Perens and his successors presided over the adoption of the democratic imperative which still drives the Debian community, and frustrates Murdock, who is now in the unexpected and contrary position of heading up operating system platform strategy at Sun Microsystems. Debian is inherently democratic and passionate, and everybody has a voice. In spite of, or because of, the resulting hubbub and chaos, Debian produces arguably the most admired and stable of Linux distributions, funded by voluntary donations, sales of t-shirts, CDs and books, and the good will of anybody who wishes to contribute to the project.

"I believe that open source projects are no different from businesses or any other kind of organization in that to get any meaningful work done, there has to be strong leadership," Murdock argues. "...I think in some ways the people who were really pushing for pure democracy at Debian wanted to see this as a sort of social experiment. What happens when every decision is put up to a vote. You know, pure democracy. It looks a lot better on paper than it ends up in practice," he says, and this puts him radically out of tune with the community he helped to create, which is fundamentally democratic, and stands for the twin goals of technical excellence and the furtherance of free software. Quite possibly, Debian has outgrown its roots.

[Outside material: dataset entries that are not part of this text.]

SOGGA predicts that ordered Mg₀.₅Cd₀.₅Se [No. 115] has a heat of formation of -0.82 eV atom⁻¹.
r²SCAN gives Ni₄CuRh₃ [No. 123] a heat of formation of 0.04 eV atom⁻¹.
PET-OMAD-S (machine-learned potential) gives K₂C₄N₄IBr [No. 12] a heat of formation of 0.08 eV atom⁻¹.
r²SCAN predicts that SnNi₂La [No. 166] has a heat of formation of -0.47 eV atom⁻¹.
AM05 predicts that Mn2IrIn [F-43m] (remark: not the ground state) has a heat of formation of 0.14 eV atom⁻¹.
GGA-PBEsol predicts that Pt2AgCu3 [P4/mmm] has a heat of formation of -0.07 eV atom⁻¹.
r2SCAN+SOC gives Pb₃Mg₂BaS₆ [No. 12] a heat of formation of -1.16 eV atom⁻¹.
r2SCAN+rVV10 gives PbCdSn2Se4 [C2/m] a heat of formation of -0.54 eV atom⁻¹.
PET-MAD-S 1.6 (machine-learned potential) predicts that Pt₅ZrSb [No. 123] has a heat of formation of -0.77 eV atom⁻¹.
r²SCAN predicts that Al₃NPAs [No. 156] has a heat of formation of -0.62 eV atom⁻¹.
DFT-LDA predicts that MnFe2In [Fm-3m] (remark: not the ground state; doubtful) has a heat of formation of 0.26 eV atom⁻¹.
RPA@r2SCAN gives Ga₂AgTi [No. 123] a heat of formation of -0.29 eV atom⁻¹.
PET-OMAD-S (machine-learned potential) predicts that CdMg₂ [No. 15] has a heat of formation of -0.09 eV atom⁻¹.
HSE gives AgV [No. 51] (remark: doubtful: it includes the strain energy of another functional's geometry) a heat of formation of 0.51 eV atom⁻¹.
r²SCAN gives chalcopyrite AlCuTe₂ a heat of formation of -0.43 eV atom⁻¹.
r²SCAN gives orthorhombic ZnGeN₂ a heat of formation of -0.33 eV atom⁻¹.
r2SCAN+rVV10 predicts that ZnMgSiO₄ [No. 74] (remark: doubtful: it includes the strain energy of another functional's geometry) has a heat of formation of -2.61 eV atom⁻¹.
WC predicts that Li₂RbSb [No. 160] has a heat of formation of -0.58 eV atom⁻¹.
GGA-PBEsol gives ZrTl₂Br₆ [No. 12] a heat of formation of -1.31 eV atom⁻¹.
DFT-LDA gives Sr2La2Ag2SeS5 [Cm] (remark: doubtful: it includes the strain energy of another functional's geometry) a heat of formation of -1.67 eV atom⁻¹.
GGA-PBEsol gives IrBa₂H₅ [No. 107] a heat of formation of -0.60 eV atom⁻¹.
mBEEF predicts that ZrSiO₄ [No. 216] has a heat of formation of -3.35 eV atom⁻¹. Measurements on ZrSiO4 (phase not stated) find a formation enthalpy of -2036 kJ/mol (298 K).
r²SCAN predicts that ordered Zn₀.₇₅Cd₀.₂₅S [No. 215] has a heat of formation of -0.94 eV atom⁻¹.
r²SCAN gives InZnPtRh [No. 47] a heat of formation of -0.53 eV atom⁻¹.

{"compound": "(101̄0) face of AlN whose topmost Al atoms each carry one NH₂ and whose topmost N atoms each carry one H", "system": "band of the antisymmetric N-H stretch of weakly hydrogen-bonded NH2 bonded to Al and Hf (one mode per cell) at the reacting site after the step N-H* + Hf(NEtMe)4 → N-Hf(NEtMe)3* + HNEtMe, 0.9 nm² cell", "method": "PBEsol", "remark": "not checked against measurements; the product may have lower forms", "IR intensity per cell with the field normal to the surface [km/mol]": 1.5}
{"compound": "the gas-phase dissociative electron attachment e⁻ + B(O)Me → BMe + O⁻", "method": "r²SCAN-D4//ωB97X-D3(BJ)", "remark": "not checked against measurements", "thermochemical onset at 0 K [eV]": 7.96}
{"compound": "unpassivated, adsorbate-free Ge(001) surface, 2×1", "system": "reaction Ge2H6(g) → Ge2H5* + H* (dissociative adsorption) at the two atoms of one dimer (bare Ge and bare Ge), 2.56 nm² cell", "method": "transition-state theory on r²SCAN+rVV10", "remark": "this method missed its lab check on barriers", "log₁₀ of the rate of crossing the barrier from the gas, per free site, in s⁻¹, at p = 1 Torr and T = 300 °C": 1.5, "log₁₀ of the rate of crossing the barrier from the gas, per free site, in s⁻¹, at p = 1 Torr and T = 400 °C": 1.5, "log₁₀ of the rate of crossing the barrier from the gas, per free site, in s⁻¹, at p = 1 Torr and T = 500 °C": 1.5, "common logarithm of the rate constant in s⁻¹ for the adsorbed reactant to cross the barrier at 300 °C": 7.6, "common logarithm of the rate constant in s⁻¹ for the adsorbed reactant to cross the barrier at 400 °C": 8.3, "common logarithm of the rate constant in s⁻¹ for the adsorbed reactant to cross the barrier at 500 °C": 8.8}
{"compound": "3C-SiC", "space_group": "F-43m", "system": "Zn on Si's site, neutral, 2 unpaired electrons, 1e20 defects/cm³", "method": "r²SCAN + T-matrix and Boltzmann transport", "remark": "this method missed its lab check; leaves out scattering by the defect's spin or reorientation; may not be converged in the phonon mesh; rough, as its spin state depends on the k-points", "lattice thermal conductivity at 300 K with defect scattering from the mass difference only [W/(m K)]": 288, "lattice thermal conductivity κ_L at 300 K including only the force-constant perturbation of the defect [W/(m K)]": 214}
{"compound": "alpha-Ti", "space_group": "P6₃/mmc", "system": "Cu_Ti center", "method": "PBEsol", "remark": "this method missed its lab check", "defect relaxation volume [Å³]": -6.1, "slope of the defect formation energy versus biaxial strain in the (001) plane (tensile positive) [meV/%]": 56, "∂E_form/∂ε for [100] uniaxial loading with free lateral relaxation, tensile strain positive [meV/%]": 16}
{"compound": "gas-phase ion-pair formation e⁻ + Zn(OSiMe3)2 → Zn(OSiMe3)⁺ (rearranged) + OSiMe3⁻ + e⁻", "method": "r²SCAN-D4//ωB97X-D3(BJ)", "remark": "not checked against measurements", "thermochemical onset at 0 K [eV]": 7.61}
{"compound": "amorphous Si₃N₄ surface with 4.3 F atoms and 4.3 NH groups per nm²", "system": "reaction HfCl4 → HfCl3* + Cl* (opening one of the surface's Si-N bonds), 1.16 nm² cell", "method": "ωB97M-V//r²SCAN+rVV10", "remark": "r2SCAN+rVV10 missed its lab check on barriers; its edge-sharing tetrahedra may be unusually reactive; one patch of a glass that a learned potential made; the saddle covers only part of the step; the slab has a lower form", "activation energy from the adsorbed state [eV]": 1.31, "apparent activation energy relative to the separated reactants [eV]": 0.23}
{"compound": "nitrogen substituting for oxygen in amorphous indium gallium zinc oxide (In:Ga:Zn = 1:3:2)", "system": "at an O site originally bonded to Ga at 1.86 Å, Ga at 1.89 Å, In at 2.19 Å, Fermi level at the conduction band minimum, against ½N2 and ½O2", "method": "DD-PBE0", "remark": "a learned potential made the glass; not checked against measurements, and a related check on crystals missed; one site in one model; includes a lasting rearrangement of the glass", "formation energy in charge state +1 [eV]": 6.44}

First-principles data

[DFT (PBEsol)] (010)-oriented orthorhombic CaClCs₂I₃ surface [#71], 12.1 Å thick film: VBM depth below vacuum = 5.6 eV
[hybrid DFT (HSE06)] monoclinic BiSbSc₂Te₆ [#6], freestanding sheet, 2-layer slab (remark: doubtful): VBM depth below vacuum = 6.1 eV
[r²SCAN+D3(BJ)] (110)-oriented tetragonal BeSb₂Sn surface [#122], 19.2 Å thick film: VBM depth below vacuum = 4.7 eV
[r²SCAN+rVV10] FeAsSe [P21/c], (100) surface, 10.7 Å film: VBM depth below vacuum = 5.1 eV
[rVV10] HfPtSe2Te2 [Cm], sheet, 1 layer (remark: doubtful): VBM depth below vacuum = 5.0 eV
[r²SCAN+D3(BJ)-ATM] RbNa2SbO4 [I-42m], (100) surface, 14.9 Å film: VBM depth below vacuum = 6.6 eV
[HISS+SOC] MgBiO3 [R-3], (11-20) surface, 11.1 Å film: VBM depth below vacuum = 7.0 eV
[WC] (010)-oriented monoclinic AlAsInP surface [#8], 10.2 Å thick film: VBM depth below vacuum = 5.2 eV
[DFT (PBEsol)] (110)-oriented monoclinic GeO₈SrV₂ surface [#12], 9.2 Å thick film: VBM depth below vacuum = 8.2 eV
[DFT (r2SCAN)] (010)-oriented orthorhombic O₄Sr₂Zr surface [#55], 15.3 Å thick film: VBM depth below vacuum = 4.5 eV
[DFT (PBEsol)] (100)-oriented tetragonal BeTe₄Zn₃ surface [#121], 14.9 Å thick film: VBM depth below vacuum = 5.5 eV
[PBEsol+SOC] (10-10)-oriented trigonal Cl₆PuRb₂ surface [#164], 12.5 Å thick film: VBM depth below vacuum = 5.1 eV
[HISS] Rb2K2BeAs2, (11-20) film, about 8 Å thick (on the ordered crystal's own axes): VBM depth below vacuum = 3.1 eV
[optB86b-vdW] HfSnPtSe6 [R3], sheet, 3 layers: VBM depth below vacuum = 5.9 eV
[DFT (LDA)] Ag2TeS [Cmc21], (100) surface, 4.4 Å film: VBM depth below vacuum = 5.1 eV
[DFT (PBEsol)] MgCd4SeTe4 [Cm], (010) surface, 9.1 Å film: VBM depth below vacuum = 5.5 eV
[HISS] BGa₄P₄Sb, slab cut parallel to the (11-20) plane, slab thickness of about 8 Å, surface indexed in the ordered cell (remark: doubtful: this k-mesh is coarse for a metal): VBM depth below vacuum = 5.3 eV
[DFT (PBEsol)] (001)-oriented monoclinic BiGdO₄ surface [#14], 11.6 Å thick film: VBM depth below vacuum = 5.9 eV
[DFT (r2SCAN)] BaLaNO [Pca21], (100) surface, 7.4 Å film: VBM depth below vacuum = 2.0 eV
[DFT (r2SCAN)] Sb2S2Te [R3m], sheet, 1 layer (remark: doubtful): VBM depth below vacuum = 5.1 eV
[DFT (PBEsol)] (001)-oriented monoclinic AlInTe₃ surface [#14], 11.1 Å thick film: VBM depth below vacuum = 5.1 eV
[rVV10] monoclinic HfSSe₃Zr [#8], freestanding sheet, 2-layer slab: VBM depth below vacuum = 5.8 eV
[hybrid DFT (HSE06)] (010)-oriented monoclinic HfMg₃N₆Ti₂ surface [#12], 9.2 Å thick film: VBM depth below vacuum = 5.0 eV
[hybrid DFT (HSE06)] (11-20)-oriented rhombohedral LuNaPo₂ surface [#166], 6.6 Å thick film: VBM depth below vacuum = 4.5 eV
[DFT (r2SCAN)] ScTe₄, slab cut parallel to the (100) plane, around 13 angstroms thick, outermost tellurium swapped out for selenium: VBM depth below vacuum = 5.6 eV
[DFT (PBEsol)] (110)-oriented orthorhombic CeSe₃Yb surface [#63], 3.8 Å thick film (remark: doubtful): VBM depth below vacuum = 5.0 eV
[DFT (PBEsol)] (010)-oriented monoclinic LaTe₄Tl₅ surface [#12], 6.9 Å thick film: VBM depth below vacuum = 4.2 eV
[hybrid DFT (HSE06)] zirconium trisulfide (ZrS₃), freestanding sheet: VBM depth below vacuum = 6.6 eV
[DFT (PBEsol)] (100)-oriented orthorhombic ordered MgS₀.₅Se₀.₅ surface [#59], 3.8 Å thick film: VBM depth below vacuum = 5.4 eV
[r²SCAN+D3(BJ)-ATM] (100)-oriented monoclinic HOSeY surface [#11], 20.6 Å thick film: VBM depth below vacuum = 5.4 eV
[MS-B86bl] BrH₃O, freestanding sheet (remark: doubtful): VBM depth below vacuum = 7.7 eV
[TM] In2Al3PAs4 [Cm], (010) surface, 4.1 Å film: VBM depth below vacuum = 5.6 eV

Much of Murdock's frustration appears to stem from the failure of Debian to climb on board the Linux train and head the rush into the enterprise. This may be a wrong way of looking at things. Debian is everywhere, and is usually called Ubuntu or PCLinuxOS, but it is still Debian. Debian has made it into the enterprise under the guise of Ubuntu, and in remaining true to its principles, has retained its technical excellence, and has kept Linux and open source close to its roots and honest. The commercial success of Linux may owe more to the Debian community than advocates of Linux in the enterprise are ever likely to acknowledge.